Ideas and Topics for Papers

VII TOPICS FOR DISCUSSION

1. How likable is Stephen Dedalus? What are the positive and negative aspects of his character?

2. How does Stephen develop over his years at Clongowes school? What traits do we see in Stephen that will develop as he grows older? What traits do we see that will diminish over time?

3. How would you describe Stephen’s relationship with his family? His father? His mother? His brothers and sisters?

4. In the beginning of the book, Stephen, wrongly punished by Father Dolan, overcomes his fear to speak with the rector of Clongowes, Father Conmee. What does he learn as a result of this episode? How does his encounter with these two men influence him later in life?

5. By the end of the novel, Stephen has resolved to leave Ireland. Why?
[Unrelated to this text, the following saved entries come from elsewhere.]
Simulation summary

With rVV10, we obtain for Hg3Sb2P4 (P-43m) (remark: doubtful: it includes the strain energy of another functional's geometry) an enthalpy of formation of 0.43 eV/atom. Calculations on Ru2CoNi (P2/m) with DFT-PBEsol yield an enthalpy of formation of 0.40 eV/atom. Calculations on LaScSn (I4/mmm) with DFT-PBEsol yield an enthalpy of formation of -0.68 eV/atom. Calculations on RuCu4Al7 (Pmmm) with MACE-MPA-0 (machine-learned potential) yield an enthalpy of formation of -0.15 eV/atom. Calculations on HfVC (Pnma) with MACE-MPA-0 (machine-learned potential) yield an enthalpy of formation of -0.47 eV/atom. Calculations on CsInO2 (P63/mmc) with r2SCAN+D4 (remark: doubtful: it includes the strain energy of another functional's geometry) yield an enthalpy of formation of -1.70 eV/atom. With DFT-PBEsol, we obtain for Sn3Ge3N8 (Imm2) (remark: doubtful) an enthalpy of formation of 0.06 eV/atom. With vdW-DF, we obtain for Sn3Zr3P5N3 (P-6) (remark: doubtful: it includes the strain energy of another functional's geometry) an enthalpy of formation of -0.34 eV/atom. Calculations on HgZrTa2O8 (Cm) with TPSS (remark: doubtful: it includes the strain energy of another functional's geometry) yield an enthalpy of formation of -2.48 eV/atom. Calculations on ScInGa2S6 (P-3m1) with SevenNet-l3i5 (machine-learned potential) yield an enthalpy of formation of -0.80 eV/atom. Calculations on CdZn3S4 (P3m1) with DFT (LDA) yield an enthalpy of formation of -0.83 eV/atom. Calculations on GeSiO4 (Cmmm) with DFT-PBEsol yield an enthalpy of formation of -2.24 eV/atom.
Computed values

We ran r2SCAN on the (110) surface of Cu2InGaTe4 [I-4] and found that its γ_surf is 0.36 J/m2.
formula, space group, theory, correction by AFQMC to the cohesive energy [eV per atom]
barium antimonate, P-31m, AFQMC on cohesion (against r2SCAN), -0.04
Ba3In2O5F2, I4/mmm, AFQMC on cohesion (against r2SCAN), -0.07
strontium disulfide, I4/mcm, AFQMC on cohesion (against r2SCAN+rVV10), -0.11
AgGa2AsSe2, I-4m2, AFQMC on cohesion (against r2SCAN+rVV10), -0.11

6. In his second-to-last journal entry, Stephen writes that his mother prays that he will “learn what the heart is and what it feels.” What does she mean? Do you think Stephen understands what she means?

7. Joyce could have had Stephen tell his own story, but instead we see him described by another narrator who knows his most intimate thoughts. Why might Joyce have chosen to tell the story in this way? Having done so, why does he end the novel differently, with a series of passages from Stephen’s diary?
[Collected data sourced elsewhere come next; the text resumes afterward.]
Computed values

Crystal; Space group; System; Method; Remark; Result
aqueous-phase [Ru(C3H6NO2)(H2O)4]2+; -; "octahedral, doublet, ligand bound by 1 amine N and 1 carboxyl O; ligand, in any protonation state: β-alaninate"; B3LYP-D4/C-PCM with no outer waters; -; largest harmonic vibrational wave number ν̃ 3793 cm^-1
4H-SiC; -; Mo in an interstitial position, minimum-energy configuration at every charge state; r²SCAN; "the spin is unsure; not checked against measurements"; "relaxation volume in charge state +2 with the Fermi level at the valence band maximum 15.2 Å3; relaxation volume at charge +2, Fermi level at the bottom of the conduction band 15.9 Å3; sensitivity of the defect formation energy to biaxial tensile strain in the (001) plane, charge state +2, electron chemical potential at the VBM -539 meV/%; strain sensitivity of the defect formation energy under [100] uniaxial tensile stress, signed minimum over orientations (q = +2, Fermi level at VBM) -242 meV/%; upper limit over orientations of the formation energy vs. tensile strain slope, uniaxial stress along [100], charge +2, Fermi energy at the valence band edge -202 meV/%"
gaseous In(vinyl); -; name: vinylindium; B2GP-PLYP-D3(BJ)//ωB97X-D3(BJ); not checked against measurements; "vertical IP 7.70 eV; IE_ad 7.48 eV; vertical electron affinity EA_v 0.11 eV; adiabatic electron affinity (EA_a) 0.20 eV; vertical detachment energy (VDE) of the anion 0.20 eV"
amorphous In-Ga-Zn oxide (In:Ga:Zn = 5:1:6); -; Zn atom (bonded to 4 O at 1.91 to 2.10 Å), defect-free, quenched sample 4; LAK on r²SCAN geometries; "such values missed their lab check; a learned potential made the glass"; C_Q(⁶⁷Zn) -22.1 MHz
aqueous-phase [Ni(C2H3N)(H2O)5]2+; -; "octahedral, triplet, ligand bound by 1 N; ligand, in any protonation state: acetonitrile"; B3LYP-D4/C-PCM with no outer waters; -; "Ni–N(ligand) distance 2.032 angstrom; minimum Ni–O(H2O) bond distance 2.089 angstrom; longest Ni–water bond distance 2.098 angstrom"
As2Se3; C2/m, No. 12; Mo-for-As substitution, Wyckoff position 4i, 6-fold coordinated by Se, average bond length 2.68 Å; r²SCAN+rVV10; this charge state isn't settled; "QTAIM charge of the Mo atom with the defect in the +3 charge state 1.37 e; QTAIM charge of the Mo atom with the defect in the +1 charge state 1.29 e; QTAIM charge of the Mo atom with the defect in the 0 charge state 1.21 e; QTAIM charge of the Mo atom with the defect in the -4 charge state 1.06 e"
β-Si3N4; P6_3/m, No. 176; B-for-Si substitution complexed with an O-for-N substitution, charge -1, spin 1/2, on the N site with 3 Si at a mean 1.74 Å, about C1 symmetry, nucleus: Si with 4 N at 1.70 to 1.76 Å, 3.1 Å from the atom with the most spin; r²SCAN on HSE06 geometries; this charge is never the stable one; net spin within the atom's Voronoi cell 0.033 electrons
[Ag(S2O3)2]3− in water; -; "linear, singlet, ligand bound by 2 S; ligand, in any protonation state: thiosulfate"; ωB97M-V/SMD//B3LYP-D4 with no outer waters; -; "intrinsic atomic orbital partial charge on silver 0.51 e; average S2O3 ligand charge (IAO) -1.75 e"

8. Although this novel presents us with “a portrait of the artist,” the only art of Stephen’s we actually see is one poem, his villanelle, and few readers have been very impressed by that. Why don’t we see more of Stephen’s art? What does the poem tell us about the young artist?
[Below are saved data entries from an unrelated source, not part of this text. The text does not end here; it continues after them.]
Computed values

1. indium monosulfide (space group R3m), 2D sheet, number of layers: 4: HSE06@PBE (remark: doubtful) ionisation energy 6.28 eV
2. Si2N2O (space group Cmc21), (110) surface, 18.9 Å film: HSE06@PBE ionisation energy 7.67 eV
When Zr3Cd3O (space group Fd-3m, No. 227) (compare: mixture) is calculated with LDA, the V_0 (LDA) is 17.36 Å³ per atom and the LDA-calculated formation enthalpy ΔH_f at 0 K is -0.977 eV per atom. When Hf36AgSi17C18 (space group P-6m2) (no spin) is calculated with r2SCAN, the atomic volume is 15.5 Å³ per atom. When a (01-12)-oriented surface of delafossite CuGaO2 is calculated with r2SCAN+rVV10, the surface formation energy is 1.07 J/m². When the (212) surface of Li6Nb2O7 (space group P-1) is calculated with r2SCAN, the surface formation energy is 0.86 J/m².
Computed values

* wurtzite GaN with B on 16.7% of the cation sites, (0001) film at +3% biaxial strain, one quasi-random Ga40B8N48 cell, single domain: LDA (remark: not checked against measurements) piezoelectric constant e33 1.17 C/m², piezoelectric constant e31 -0.04 C/m², piezoelectric constant e15 -0.07 C/m², piezoelectric constant e31,f of a clamped film -0.32 C/m²
* GaN (wurtzite), Ca content 8.33% and Si content 8.33% of cation sites, fully relaxed, single Ga40Ca4Si4N48 SQS, single domain: r²SCAN (remark: not checked against measurements) piezoelectric constant e33 0.73 C/m², piezoelectric constant e31 -0.37 C/m², piezoelectric constant e15 -0.31 C/m², piezoelectric constant e31,f of a clamped film -0.59 C/m²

Calculated properties

Crystal  Space group  Functional  Result
AlSiS3  C2/m  r2SCAN+D3(BJ)  formation enthalpy -0.9 eV atom⁻¹
MoPt3Al2  P4/mmm  AM05  lowest optical phonon frequency at Γ (imaginary shown as negative) 55.83 cm-1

Calculated properties

[PBE0@PBE] Sn2PtS2Se4 (Cm, #8), atomically thin sheet, 2 monolayers: theoretical lowest direct bandgap = 2.137 eV
[GGA-PBEsol] RuAsN(100) slab (Pmn21, #31), 5.7 Å thin film (remark: doubtful: the gap is so narrow that the bands may be crossed or inverted): theoretical lowest direct bandgap = 0.107 eV
[GLLB-SC] WMoS2Se2 (Pm, #6), atomically thin sheet, thickness 1 layer: theoretical lowest direct bandgap = 2.183 eV [expt.: WMoS2Se2 (alloy, P63/mmc): optical gap 1.74 eV (nanostructure, UV-Vis absorbance)]
[HSE06@PBE] Pb2Bi2Te5(010) slab (Cm, #8), 6.3 Å thin film: theoretical lowest direct bandgap = 1.433 eV
[r²SCAN] Sc2GaN3(100) slab (Cmc21, #36), 5.4 Å thin film: theoretical lowest direct bandgap = 1.359 eV
[HSE06@PBE] antifluorite dipotassium telluride(111) slab, 19.0 Å thin film: theoretical lowest direct bandgap = 2.814 eV
[HSE] rutile (titania): theoretical lowest direct bandgap = 3.385 eV [expt.: smallest direct gap 3.2 eV (rutile)]
[PBE0@PBE] GeSiO4 (C2221): theoretical lowest direct bandgap = 6.722 eV
[LDA] β-Zr2N2S(11-20) slab, 5.4 Å thin film: theoretical lowest direct bandgap = 1.471 eV
[GLLB-SC] ZrSn2S3Se3 (Cm), sheet, 1 layer: theoretical lowest direct bandgap = 1.667 eV
[r²SCAN] SnSiGe2 (Pmn21), (100) surface, 8.2 Å film, hydrogen-capped: theoretical lowest direct bandgap = 1.361 eV
[PBEsol+D3(BJ)] ordered InTe0.5Se0.5 (R3m, #160): theoretical lowest direct bandgap = 0.217 eV
[r²SCAN] ZrS2 (P21/c), (010) surface, 12.7 Å film: theoretical lowest direct bandgap = 1.316 eV
[AM05] MgZnO2 (C2/m), (100) surface, 19.3 Å film: theoretical lowest direct bandgap = 2.464 eV [expt.: MgZnO2 (alloy, P63mc): band gap 4.5 eV (film)]
[HSE] B8 magnesium telluride(10-10) slab, 10.9 Å thin film: theoretical lowest direct bandgap = 2.360 eV [expt.: bulk MgTe (F-43m): band gap 3.5 eV (quoted in the Experimental column of Table 1)]
[r²SCAN+D3(BJ)] CdZnCl2Br2 (Cm, #8), atomically thin sheet, thickness 1 layer: theoretical lowest direct bandgap = 4.308 eV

Calculated properties

Compound & Case & Theory & Remark & Solute binding energy relative to a substitutional site in bulk CoSi2, negative if bound [eV] \\
\hline
Ti substituting for Si at the Σ11 (113)[1-10] symmetric tilt grain boundary in fluorite CoSi2 & substituting on the most open Si site, one solute atom per 0.94 nm² & r2SCAN & not checked against measurements & 0.00 \\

Calculated properties

pyrite-type RuSe$_2$ by optB88-vdW → V/N 18.5 Å³/atom [experiment: volume = 17.41 Å³/atom (diffraction)]
WCo$_4$Pt [F$\bar{4}$3m] by TM (remark: doubtful) → V/N 11.9 Å³/atom
Ti$_7$Mn$_2$ [C2/m], +0.8% isotropic strain within the (001) plane by SevenNet-l3i5 (machine-learned potential) → V/N 15.3 Å³/atom
IrCuAl$_2$ [Cmme], -1.6% uniaxial deformation along [010] by HSEsol → V/N 12.9 Å³/atom
RuAl2 [Fddd] by AM05 → V/N 13.7 Å³/atom
SrCd$_3$Al$_2$ [P6/mmm] by DFT-HSE06 → V/N 23.9 Å³/atom
Ti$_4$NbW$_3$Cu$_4$ [P$\bar{1}$], 5 GPa by PET-OMat-S (machine-learned potential) → V/N 14.6 Å³/atom
cubic SrSnO$_3$ [Pm$\bar{3}$m] by CHGNet 0.3.0 (machine-learned potential) → V/N 13.9 Å³/atom [experiment: SrSnO3 (Pnma): volume = 13.07 Å³/atom (diffraction)]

DFT results

- Mo$_2$S$_3$Se$_5$W$_2$ (Pm), biaxially strained by +2.4% in the (001) plane: PBE+D3(BJ) lattice parameter a 5.723 Å, lattice parameter b 3.309 Å, lattice constant c 12.46 Å, calculated density 7.396 g/cm^3, average nearest-neighbor distance ⟨d$_{NN}$⟩ 2.472 Å, d$_{min}$(W–first shell) 2.413 Å
- HfZr2TiO8 (P-4m2): DFT (PBE) lattice parameter a 3.566 Å, lattice constant c 10.55 Å, calculated density 6.648 g/cm^3, average nearest-neighbor distance ⟨d$_{NN}$⟩ 2.031 Å
- ordered Zr$_{0.25}$Hf$_{0.75}$Si (Pm), external pressure of 2 GPa: DFT (r2SCAN) lattice parameter a 5.224 Å, lattice parameter b 3.760 Å, lattice constant c 6.868 Å, calculated density 9.096 g/cm^3, average nearest-neighbor distance ⟨d$_{NN}$⟩ 2.570 Å
- CoMnSb$_4$ (P2/m): DFT (PBEsol) lattice parameter a 5.682 Å, lattice parameter b 3.299 Å, lattice constant c 6.469 Å, calculated density 8.230 g/cm^3, average nearest-neighbor distance ⟨d$_{NN}$⟩ 2.534 Å, lattice parameter β (conventional cell) 90.03 degrees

We ran MACE-MPA-0 (machine-learned potential) on SrLaPt₂Ga₂ [P-3m1] and found that its bulk modulus is 62 GPa.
{"compound": "orthorhombic intermetallic CaCuAl", "space_group": "#62", "system": "(1 0 0) facet, 10.5 Å film", "method": "GAM", "remark": "doubtful: it includes the strain energy of another functional's geometry", "γ_surf [J m-2]": 1.10}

We ran r2SCAN meta-GGA on Sn₂CuCa in Cmcm and found that its imaginary dielectric function ε_2 (interband only) at 0.5 eV is 24, its imaginary dielectric function ε_2 (interband only) at 0.75 eV is 17, its imaginary dielectric function ε_2 (interband only) at 1 eV is 13, its imaginary dielectric function ε_2 (interband only) at 1.25 eV is 20, its imaginary dielectric function ε_2 (interband only) at 1.5 eV is 19 and its imaginary dielectric function ε_2 (interband only) at 2 eV is 18.

When PbLi₂GeTe₄ in Cm is calculated with r²SCAN+rVV10 shifted to the HSE06 gap, the long-wavelength refractive index is 3.12, the ε_∞ is 9.72, the index of refraction n for 589 nm light is 4.07, the long-wavelength birefringence is 0.198, the birefringence at a wavelength of 589 nm is 0.499 and the lowest photon energy with direct absorption coefficient α_dir ≥ 1 μm⁻¹ is 1.64 eV.

We ran r2SCAN meta-GGA on Pt₆RhBa₃B₂ in R3̄m and found that its mean Ba Bader volume is 21.8 Å^3, its mean Rh Bader volume is 20.9 Å^3, its mean Pt Bader volume is 20.2 Å^3 and its mean B Bader volume is 6.6 Å^3.

When Ti₄ZnN₂S in P6̄m2 is calculated with r2SCAN meta-GGA, the reflectivity (450 nm) is 52 %, the reflectivity (550 nm) is 54 %, the reflectivity (633 nm) is 53 % and the reflectivity (650 nm) is 53 %.

We ran HSE06 hybrid DFT on IrRhCl₆ in C2 and found that its theoretical E_gap is 2.75 eV.

When MgFe6Ga6 in Immm is calculated with r2SCAN meta-GGA, the maximum spin moment within an atomic sphere is 2.44 μ_B and the min E(other magnetic orders) − min E(altermagnetic orders) is -106 meV per magnetic atom.

We ran r2SCAN meta-GGA on La2MgNi3Sb4 in P-4m2 and found that its mean imaginary part of the interband dielectric function from 800 to 2500 nm is 25.

We ran r²SCAN+rVV10 on C5H13N3O4S in P-1 and found that its electron effective mass for density of states calculations is 6.7 m_0, its effective density of states in the conduction band at 300 K is 4.3e+20 cm^-3, its energy separation between the two lowest conduction bands is 0.37 eV, its m_h is 7.7 m_0, its valence band DOS mass is 10 m_0 and its effective DOS N_v (T = 300 K) is 7.9e+20 cm^-3.

We ran r²SCAN+rVV10 on CsInP2S7 in C2 and found that its effective mass of electrons along the crystallographic b axis is 1.3 m_0, its electron effective mass along [100] is 1.7 m_0 and its out-of-plane (⊥ ab) electron effective mass m* is 3.1 m_0.

We ran r2SCAN meta-GGA on InCa₂S₄ in P1̄ and found that its energy separation between the two highest valence bands is 0.00 eV.

We ran r²SCAN shifted to the HSE06 gap on BaSr5O6 in C2/m and found that its lowest photon energy with direct absorption coefficient α_dir ≥ 1 μm⁻¹ is 4.52 eV, its theoretical excess of the optical onset over the energy gap is 0.08 eV, its lowest photon energy with direct absorption coefficient α_dir ≥ 10 μm⁻¹ is 5.09 eV, its α_dir(589 nm) is 0.00 per μm and its ideal PCE at 0.5 μm absorber thickness (direct transitions only) is 0.0 %.

We ran r2SCAN meta-GGA on Ni₆BaAs₂ in P4/mmm and found that its mean Ba Bader volume is 25.8 Å^3, its mean Ni Bader volume is 11.9 Å^3 and its mean As Bader volume is 22.4 Å^3.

9. Throughout the novel we catch glimpses of a young woman identified only as E.C. who inspires Stephen’s poetry but remains, at best, a vague and silent presence. In the earlier manuscript, later published as Stephen Hero, E.C. is Emma Clery, a far more tangible character whose relationships with both Stephen and Father Moran are more fully detailed. Why do you suppose Joyce chose to obscure this character in his revisions to the novel?

10. Biographies and autobiographies are usually written in a single, continuous narrative (first this happened, then this, and so on), but Joyce’s fictional autobiography is episodic in nature: each chapter contains a series of episodes separated by asterisks. What is the effect of this method of structuring the story?

VIII IDEAS FOR REPORTS AND PAPERS

1. The first chapter of the novel coincides with the downfall and death of Charles Stewart Parnell, who is throughout that chapter an important figure on the margins of the action. He is symbolized by Dante’s green brush; his death is one element in Stephen’s dream vision during his time in the infirmary; and talk of him disrupts the Joyces’ Christmas dinner. Investigate Parnell’s life, cause, and downfall and discuss his significance to Joyce’s novel.

2. Portrait is set and was published in the midst of the Irish Renaissance, a cultural movement of the late 19th and early 20th centuries (whose representatives included W.B. Yeats, Lady Augusta Gregory, J.M. Synge and others) that aimed to revive, disseminate and celebrate Irish stories and traditions in response to the predominance of British culture. Research the Irish Renaissance and consider how Joyce might be responding to it. Is he a participant in this movement or a critic of it?

3. Read Ovid’s account of the flight of Dedalus and Icarus in his Metamorphoses (Book 8) and consider Joyce’s reasons for choosing to name his young artist “Dedalus.” Alternatively, find the story of St. Stephen, the first Christian martyr, and consider why that name is appropriate.

4. Compare Joyce’s use of the Dedalus/Icarus myth with that of W.H. Auden in his poem “Musee des Beaux Arts” or with that of William Carlos Williams in “The Fall of Icarus.”

5. Joyce devotes great care to the style and language of each episode, which reflects Stephen’s development at various stages. Make a detailed comparison of two sections, considering how in each case Joyce has attempted to fit the style and language to the particular stage in Stephen’s life.

6. Discuss some of the ways in which Joyce ironically distances himself from Stephen.

7. Portrait is autobiographical fiction that, in many ways, closely parallels the early life of its author. Choose a character or an episode from the novel and compare her/his/its portrayal in Joyce’s novel with the account given by Joyce’s biographer, Richard Ellmann, in his James Joyce. Topics might include Simon Dedalus (based on Joyce’s father, John Joyce), Mrs. Dedalus (Mary Joyce) Dante (Mrs. Hearn Conway), or Stephen’s years at Clongowes, Belvedere College, or University College, Dublin. Consider the changes has Joyce made and consider why he might have made them.